Required work - Look through the records and copy each line with the string "effective" in it.

Collected data
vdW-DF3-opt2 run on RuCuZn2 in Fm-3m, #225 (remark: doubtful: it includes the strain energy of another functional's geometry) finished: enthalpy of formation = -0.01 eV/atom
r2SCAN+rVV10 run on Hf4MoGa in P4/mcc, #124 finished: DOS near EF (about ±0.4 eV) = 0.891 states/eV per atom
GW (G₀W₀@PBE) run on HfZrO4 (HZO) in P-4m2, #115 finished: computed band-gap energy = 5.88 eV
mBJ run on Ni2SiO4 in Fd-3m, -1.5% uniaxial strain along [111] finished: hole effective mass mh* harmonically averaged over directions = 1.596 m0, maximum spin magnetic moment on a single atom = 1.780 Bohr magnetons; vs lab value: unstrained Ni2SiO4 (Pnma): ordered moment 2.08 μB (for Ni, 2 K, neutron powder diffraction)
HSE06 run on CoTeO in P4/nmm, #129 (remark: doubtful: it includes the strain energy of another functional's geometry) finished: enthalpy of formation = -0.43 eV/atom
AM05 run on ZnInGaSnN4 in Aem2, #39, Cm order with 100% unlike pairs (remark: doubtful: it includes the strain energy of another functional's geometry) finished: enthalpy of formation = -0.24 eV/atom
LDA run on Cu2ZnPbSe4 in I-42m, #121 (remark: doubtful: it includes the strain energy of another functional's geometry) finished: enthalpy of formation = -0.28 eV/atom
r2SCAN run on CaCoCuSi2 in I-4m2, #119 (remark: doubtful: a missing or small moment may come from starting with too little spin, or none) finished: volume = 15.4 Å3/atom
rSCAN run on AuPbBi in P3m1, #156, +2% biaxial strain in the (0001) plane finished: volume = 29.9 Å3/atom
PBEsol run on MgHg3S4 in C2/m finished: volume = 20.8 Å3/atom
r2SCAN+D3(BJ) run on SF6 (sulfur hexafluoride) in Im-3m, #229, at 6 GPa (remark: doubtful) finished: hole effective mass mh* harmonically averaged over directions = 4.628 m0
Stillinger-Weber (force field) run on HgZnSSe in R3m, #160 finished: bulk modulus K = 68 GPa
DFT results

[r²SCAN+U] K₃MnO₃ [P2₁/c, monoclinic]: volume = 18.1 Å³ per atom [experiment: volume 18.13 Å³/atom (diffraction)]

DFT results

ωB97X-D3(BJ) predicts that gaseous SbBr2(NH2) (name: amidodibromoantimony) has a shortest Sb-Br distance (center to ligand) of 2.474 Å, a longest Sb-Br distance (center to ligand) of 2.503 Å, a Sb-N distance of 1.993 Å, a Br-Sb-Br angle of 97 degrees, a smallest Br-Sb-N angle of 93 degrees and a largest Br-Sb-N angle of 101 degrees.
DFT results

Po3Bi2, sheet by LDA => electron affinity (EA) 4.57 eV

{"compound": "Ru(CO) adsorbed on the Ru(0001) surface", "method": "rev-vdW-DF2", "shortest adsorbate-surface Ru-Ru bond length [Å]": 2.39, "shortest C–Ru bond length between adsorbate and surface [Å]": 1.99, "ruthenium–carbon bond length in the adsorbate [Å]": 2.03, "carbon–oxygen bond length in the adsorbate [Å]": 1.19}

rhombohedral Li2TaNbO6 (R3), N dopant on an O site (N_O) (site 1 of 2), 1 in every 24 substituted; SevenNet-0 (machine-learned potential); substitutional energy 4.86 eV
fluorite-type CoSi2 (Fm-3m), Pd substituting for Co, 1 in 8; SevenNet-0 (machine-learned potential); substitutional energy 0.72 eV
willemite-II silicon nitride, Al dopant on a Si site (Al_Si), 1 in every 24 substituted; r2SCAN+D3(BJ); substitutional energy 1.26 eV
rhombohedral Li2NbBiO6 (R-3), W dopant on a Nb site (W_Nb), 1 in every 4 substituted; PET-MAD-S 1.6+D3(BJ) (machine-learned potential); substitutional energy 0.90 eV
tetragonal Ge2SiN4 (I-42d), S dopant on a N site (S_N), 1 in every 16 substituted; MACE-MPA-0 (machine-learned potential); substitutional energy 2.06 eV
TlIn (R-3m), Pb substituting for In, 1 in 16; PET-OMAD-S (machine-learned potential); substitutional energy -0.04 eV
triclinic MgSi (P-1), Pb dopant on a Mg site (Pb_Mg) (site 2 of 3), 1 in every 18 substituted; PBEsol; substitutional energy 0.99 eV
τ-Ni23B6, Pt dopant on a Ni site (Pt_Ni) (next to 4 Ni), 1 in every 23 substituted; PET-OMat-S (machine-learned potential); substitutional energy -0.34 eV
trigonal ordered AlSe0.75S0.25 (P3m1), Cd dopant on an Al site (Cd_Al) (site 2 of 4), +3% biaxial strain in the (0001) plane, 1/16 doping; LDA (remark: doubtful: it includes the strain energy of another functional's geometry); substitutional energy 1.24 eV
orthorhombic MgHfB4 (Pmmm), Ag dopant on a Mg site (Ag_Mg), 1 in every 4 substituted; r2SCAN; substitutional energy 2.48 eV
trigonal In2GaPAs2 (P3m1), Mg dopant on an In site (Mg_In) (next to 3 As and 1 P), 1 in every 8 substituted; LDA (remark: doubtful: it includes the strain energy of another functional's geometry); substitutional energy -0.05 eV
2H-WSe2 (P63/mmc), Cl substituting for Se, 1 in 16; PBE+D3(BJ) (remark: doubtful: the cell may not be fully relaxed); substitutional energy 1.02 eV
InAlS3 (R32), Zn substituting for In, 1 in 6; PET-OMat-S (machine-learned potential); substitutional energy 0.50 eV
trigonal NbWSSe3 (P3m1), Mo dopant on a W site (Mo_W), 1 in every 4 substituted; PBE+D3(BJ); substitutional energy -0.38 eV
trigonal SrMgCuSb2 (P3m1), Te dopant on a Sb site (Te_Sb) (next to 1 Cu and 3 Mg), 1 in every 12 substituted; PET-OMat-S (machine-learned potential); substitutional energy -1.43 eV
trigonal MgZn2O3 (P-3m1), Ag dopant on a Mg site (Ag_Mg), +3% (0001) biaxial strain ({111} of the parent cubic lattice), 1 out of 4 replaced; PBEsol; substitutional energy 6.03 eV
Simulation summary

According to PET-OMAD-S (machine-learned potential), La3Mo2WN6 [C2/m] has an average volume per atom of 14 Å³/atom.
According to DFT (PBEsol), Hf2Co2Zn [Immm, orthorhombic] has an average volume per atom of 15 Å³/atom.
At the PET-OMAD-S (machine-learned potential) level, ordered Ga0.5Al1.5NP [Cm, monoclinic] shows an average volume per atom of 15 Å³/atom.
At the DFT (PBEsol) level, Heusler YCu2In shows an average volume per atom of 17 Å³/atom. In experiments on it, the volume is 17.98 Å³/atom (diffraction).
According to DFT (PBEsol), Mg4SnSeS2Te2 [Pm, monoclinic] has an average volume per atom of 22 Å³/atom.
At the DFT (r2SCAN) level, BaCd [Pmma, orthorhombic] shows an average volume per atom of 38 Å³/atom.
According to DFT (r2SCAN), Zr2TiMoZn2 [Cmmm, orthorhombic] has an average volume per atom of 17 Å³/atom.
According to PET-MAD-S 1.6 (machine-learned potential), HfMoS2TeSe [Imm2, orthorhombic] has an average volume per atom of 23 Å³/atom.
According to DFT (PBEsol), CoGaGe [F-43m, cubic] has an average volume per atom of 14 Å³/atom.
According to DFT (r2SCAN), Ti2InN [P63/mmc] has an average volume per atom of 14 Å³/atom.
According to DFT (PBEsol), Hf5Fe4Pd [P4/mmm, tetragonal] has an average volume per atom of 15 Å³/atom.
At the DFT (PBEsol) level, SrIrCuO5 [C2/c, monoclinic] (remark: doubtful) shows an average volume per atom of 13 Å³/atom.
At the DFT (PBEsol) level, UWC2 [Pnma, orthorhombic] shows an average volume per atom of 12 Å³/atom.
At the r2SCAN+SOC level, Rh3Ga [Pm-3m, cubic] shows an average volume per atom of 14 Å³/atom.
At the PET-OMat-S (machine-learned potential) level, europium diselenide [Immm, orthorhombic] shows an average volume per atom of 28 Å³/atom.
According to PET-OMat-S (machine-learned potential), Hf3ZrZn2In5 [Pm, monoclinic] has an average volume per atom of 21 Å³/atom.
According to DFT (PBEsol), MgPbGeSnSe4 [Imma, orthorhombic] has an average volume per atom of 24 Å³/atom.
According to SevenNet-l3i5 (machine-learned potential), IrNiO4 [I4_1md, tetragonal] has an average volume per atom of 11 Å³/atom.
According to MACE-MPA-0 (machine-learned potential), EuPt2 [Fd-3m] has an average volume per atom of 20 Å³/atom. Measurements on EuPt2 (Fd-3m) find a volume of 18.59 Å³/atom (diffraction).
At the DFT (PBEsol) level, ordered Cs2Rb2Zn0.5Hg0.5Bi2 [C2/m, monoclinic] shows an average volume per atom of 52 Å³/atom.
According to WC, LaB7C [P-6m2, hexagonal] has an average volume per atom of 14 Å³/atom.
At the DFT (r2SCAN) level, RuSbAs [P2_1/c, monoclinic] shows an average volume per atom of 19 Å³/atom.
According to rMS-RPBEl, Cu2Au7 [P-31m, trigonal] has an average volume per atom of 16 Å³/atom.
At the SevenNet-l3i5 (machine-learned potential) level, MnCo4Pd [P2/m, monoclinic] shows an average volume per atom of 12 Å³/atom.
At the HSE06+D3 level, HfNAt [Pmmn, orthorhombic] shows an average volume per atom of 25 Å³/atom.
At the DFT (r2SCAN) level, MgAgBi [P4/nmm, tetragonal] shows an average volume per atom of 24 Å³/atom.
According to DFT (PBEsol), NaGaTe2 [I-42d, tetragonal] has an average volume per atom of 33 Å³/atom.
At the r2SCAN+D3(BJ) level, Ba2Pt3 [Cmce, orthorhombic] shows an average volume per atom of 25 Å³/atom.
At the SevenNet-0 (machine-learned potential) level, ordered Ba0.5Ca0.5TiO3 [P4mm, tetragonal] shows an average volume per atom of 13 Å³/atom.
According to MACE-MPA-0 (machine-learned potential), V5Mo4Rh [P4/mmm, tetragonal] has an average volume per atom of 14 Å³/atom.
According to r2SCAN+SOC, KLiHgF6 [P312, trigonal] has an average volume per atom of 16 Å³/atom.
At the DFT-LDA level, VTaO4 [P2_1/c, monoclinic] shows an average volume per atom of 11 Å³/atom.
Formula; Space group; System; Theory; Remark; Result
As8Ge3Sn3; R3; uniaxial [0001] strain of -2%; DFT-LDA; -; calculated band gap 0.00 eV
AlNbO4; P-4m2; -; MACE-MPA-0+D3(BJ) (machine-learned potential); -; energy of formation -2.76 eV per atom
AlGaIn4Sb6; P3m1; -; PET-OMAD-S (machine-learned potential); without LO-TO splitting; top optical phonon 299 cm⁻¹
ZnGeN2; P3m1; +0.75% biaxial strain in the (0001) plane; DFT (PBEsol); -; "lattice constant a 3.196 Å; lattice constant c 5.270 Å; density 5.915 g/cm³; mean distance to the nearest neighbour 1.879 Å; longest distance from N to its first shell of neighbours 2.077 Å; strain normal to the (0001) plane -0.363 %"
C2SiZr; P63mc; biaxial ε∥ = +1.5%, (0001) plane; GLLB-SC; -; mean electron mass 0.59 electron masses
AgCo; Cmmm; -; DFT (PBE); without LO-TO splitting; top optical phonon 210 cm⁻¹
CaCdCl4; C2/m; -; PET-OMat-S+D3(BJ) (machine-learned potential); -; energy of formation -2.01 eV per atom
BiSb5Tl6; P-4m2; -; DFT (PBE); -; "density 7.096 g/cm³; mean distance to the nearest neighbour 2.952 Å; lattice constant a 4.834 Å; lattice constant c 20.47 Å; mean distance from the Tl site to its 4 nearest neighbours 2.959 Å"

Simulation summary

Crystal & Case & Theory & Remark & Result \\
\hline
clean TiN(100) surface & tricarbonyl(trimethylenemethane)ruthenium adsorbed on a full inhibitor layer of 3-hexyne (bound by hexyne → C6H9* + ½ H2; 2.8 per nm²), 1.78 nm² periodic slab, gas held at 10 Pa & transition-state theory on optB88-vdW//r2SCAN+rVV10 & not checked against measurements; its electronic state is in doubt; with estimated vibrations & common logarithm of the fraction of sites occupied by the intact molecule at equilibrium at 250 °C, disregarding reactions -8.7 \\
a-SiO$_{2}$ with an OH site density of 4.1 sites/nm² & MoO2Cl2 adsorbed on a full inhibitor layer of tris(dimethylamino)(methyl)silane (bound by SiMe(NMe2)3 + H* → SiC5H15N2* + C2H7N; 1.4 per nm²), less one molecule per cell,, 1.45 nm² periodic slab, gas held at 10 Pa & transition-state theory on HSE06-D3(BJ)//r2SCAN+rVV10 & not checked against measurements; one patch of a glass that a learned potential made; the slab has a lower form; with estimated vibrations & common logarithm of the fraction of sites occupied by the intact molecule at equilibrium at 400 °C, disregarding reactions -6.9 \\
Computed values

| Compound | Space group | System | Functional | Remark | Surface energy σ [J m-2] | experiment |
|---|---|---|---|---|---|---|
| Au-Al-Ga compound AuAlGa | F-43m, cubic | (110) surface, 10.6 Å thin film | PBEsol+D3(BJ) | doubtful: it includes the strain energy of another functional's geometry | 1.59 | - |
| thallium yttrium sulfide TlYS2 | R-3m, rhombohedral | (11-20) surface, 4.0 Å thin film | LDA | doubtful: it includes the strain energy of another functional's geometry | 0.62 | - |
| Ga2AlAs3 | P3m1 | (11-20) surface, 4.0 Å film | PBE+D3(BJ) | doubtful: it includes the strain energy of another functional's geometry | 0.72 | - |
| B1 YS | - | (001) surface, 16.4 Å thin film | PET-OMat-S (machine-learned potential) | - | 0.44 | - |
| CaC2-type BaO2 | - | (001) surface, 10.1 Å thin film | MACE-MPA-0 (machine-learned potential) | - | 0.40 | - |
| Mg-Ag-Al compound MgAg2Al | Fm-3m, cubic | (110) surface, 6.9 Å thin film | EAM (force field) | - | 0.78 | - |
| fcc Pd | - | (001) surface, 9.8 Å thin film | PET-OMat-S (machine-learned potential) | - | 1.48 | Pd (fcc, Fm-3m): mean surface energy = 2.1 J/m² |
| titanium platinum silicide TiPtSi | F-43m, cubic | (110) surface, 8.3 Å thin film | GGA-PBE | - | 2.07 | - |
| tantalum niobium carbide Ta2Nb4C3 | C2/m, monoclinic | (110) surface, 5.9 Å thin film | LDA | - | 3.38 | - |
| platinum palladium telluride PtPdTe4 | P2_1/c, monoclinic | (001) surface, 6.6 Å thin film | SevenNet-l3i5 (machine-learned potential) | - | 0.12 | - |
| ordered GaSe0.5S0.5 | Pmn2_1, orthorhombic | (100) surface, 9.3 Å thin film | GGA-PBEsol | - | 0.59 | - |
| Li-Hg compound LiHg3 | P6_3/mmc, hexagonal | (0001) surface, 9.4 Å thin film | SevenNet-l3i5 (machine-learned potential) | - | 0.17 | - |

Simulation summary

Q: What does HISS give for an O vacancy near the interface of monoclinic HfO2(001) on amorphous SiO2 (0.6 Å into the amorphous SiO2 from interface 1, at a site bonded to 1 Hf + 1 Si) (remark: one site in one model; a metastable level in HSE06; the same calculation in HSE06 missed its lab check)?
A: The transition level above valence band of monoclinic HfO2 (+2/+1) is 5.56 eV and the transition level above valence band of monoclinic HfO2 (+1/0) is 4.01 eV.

Solution to this problem -
mBJ run on Ni2SiO4 in Fd-3m, -1.5% uniaxial strain along [111] finished: hole effective mass mh* harmonically averaged over directions = 1.596 m0, maximum spin magnetic moment on a single atom = 1.780 Bohr magnetons; vs lab value: unstrained Ni2SiO4 (Pnma): ordered moment 2.08 μB (for Ni, 2 K, neutron powder diffraction)
r2SCAN+D3(BJ) run on SF6 (sulfur hexafluoride) in Im-3m, #229, at 6 GPa (remark: doubtful) finished: hole effective mass mh* harmonically averaged over directions = 4.628 m0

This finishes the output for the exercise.